*TRY IT*
Use the passage on multiphase pipe flow research to answer these questions.
1. On which kinds of pipes did previous research on pressure calculation methods mainly concentrate?
2. What types of methods were most of the available pressure calculation methods?
3. What viscosity range is given for the crude in the Middle East?

[[ PASSAGE TO READ open ]]

In summary, there are still some defects in the research of multiphase flow. This includes: (1) The previous researches on pressure calculation methods of multiphase pipe flow mainly concentrated on horizontal and vertical pipes, and research on multiphase pipe flow under the conditions of different inclined angles is insufficient. (2) The available pressure calculation methods of multiphase pipe flow were mostly empirical and semiempirical methods and were all obtained within certain experimental scope; the calculation results were not always correct when exceeding the scope, and the application of these methods is therefore largely restricted. In particular, there are few experimental researches on the multiphase pipe flow under the conditions of large output from slanted well bores.
Therefore, in line with multiple well types, complicated casing program, various inclined angles, high production proration of single well, high gas–oil ratio (GOR > 100 m3/m3), low viscosity (1.2–5.7 cp), and heavy crude (19–29 API°) in the Middle East, it is necessary to conduct experimental research on multiphase pipe flow at high yield and different inclined angles. This will help find the flow patterns of gas and liquid in oil wells with high yield and different inclined angles accurately and optimize the multiphase flow pressure gradient computation method suitable for high-yield inclined pipes.

[[ PASSAGE TO READ closed ]]
[[ DATA open ]]

Simulation summary

When the etch step (*NH)SiF3 + H2O(g) → *NH2 + SiF3(OH)(g) (H2O breaking the last Si-N back bond) on α-cristobalite SiO2 cut along the (101) plane and hydroxylated to 4.9 Q³ Si–OH groups per nm² (A_cell = 1.63 nm²) is calculated with transition-state theory on RPBE//r2SCAN+rVV10 (remark: r2SCAN+rVV10 missed its lab check on barriers), the log10 of the rate of crossing the barrier in s⁻¹ (from the gas at 1 Torr, per free site, 250 °C) is -7.0, the log10 of the rate of crossing the barrier in s⁻¹ (from the gas at 1 Torr, per free site, 600 °C) is -3.5, the log10 of the rate constant of crossing the barrier in s⁻¹ (from the adsorbed state, 25 °C) is -10.2, the log10 of the rate constant of crossing the barrier in s⁻¹ (from the adsorbed state, 250 °C) is -0.8 and the log10 of the rate constant of crossing the barrier in s⁻¹ (from the adsorbed state, 600 °C) is 4.1.

When the etch step (*Si)3Si• + CH3Cl(g) → (*Si)3SiCl + CH3(g) (the dangling bond taking Cl from CH3Cl) on Si(111) covered by 1 ML F (one per top Si atom) (1.15 nm² slab cell) is calculated with transition-state theory on r2SCAN+rVV10 (remark: this method missed its lab check on barriers; semilocal DFT tends to lower or remove radicals' barriers), the log10 of the rate of crossing the barrier in s⁻¹ (from the gas at 1 Torr, per free site, 25 °C) is 4.6, the log10 of the rate of crossing the barrier in s⁻¹ (from the gas at 1 Torr, per free site, 250 °C) is 4.0, the log10 of the rate of crossing the barrier in s⁻¹ (from the gas at 1 Torr, per free site, 600 °C) is 3.9, the log10 of the rate constant of crossing the barrier in s⁻¹ (from the adsorbed state, 25 °C) is 9.5, the log10 of the rate constant of crossing the barrier in s⁻¹ (from the adsorbed state, 250 °C) is 10.9 and the log10 of the rate constant of crossing the barrier in s⁻¹ (from the adsorbed state, 600 °C) is 11.6.

We ran transition-state theory on rev-vdW-DF2//r2SCAN+rVV10 on the etch step (*N)3SiF + CHF3(g) → (*N)2SiF2 + *N(CHF2) (CHF3 breaking the Si-N back bond) on amorphous Si3N4 with 4.3 F and 4.3 NH per nm² (at the Si that starts bonded to F at 1.58, N at 1.73, N at 1.77 and N at 1.80 Å, whose 1.73 Å bond breaks, 1.16 nm² cell) (remark: r2SCAN+rVV10 missed its lab check on barriers; a lower path may exist; its edge-sharing tetrahedra may be unusually reactive; one patch of a glass that a learned potential made; one site of one small amorphous model; the surface is metastable, as it has a lower form) and found that its log10 of the rate of crossing the barrier in s⁻¹ (from the gas at 1 Torr, per free site, 25 °C) is -43.0, its log10 of the rate of crossing the barrier in s⁻¹ (from the gas at 1 Torr, per free site, 250 °C) is -23.7, its log10 of the rate of crossing the barrier in s⁻¹ (from the gas at 1 Torr, per free site, 600 °C) is -13.1, its log10 of the rate constant of crossing the barrier in s⁻¹ (from the adsorbed state, 25 °C) is -36.7, its log10 of the rate constant of crossing the barrier in s⁻¹ (from the adsorbed state, 250 °C) is -15.8 and its log10 of the rate constant of crossing the barrier in s⁻¹ (from the adsorbed state, 600 °C) is -4.7.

[[ DATA closed ]]

*ANSWER*
1. It mainly concentrated on horizontal and vertical pipes.
2. They were mostly empirical and semiempirical methods.
3. The viscosity range given is 1.2–5.7 cp.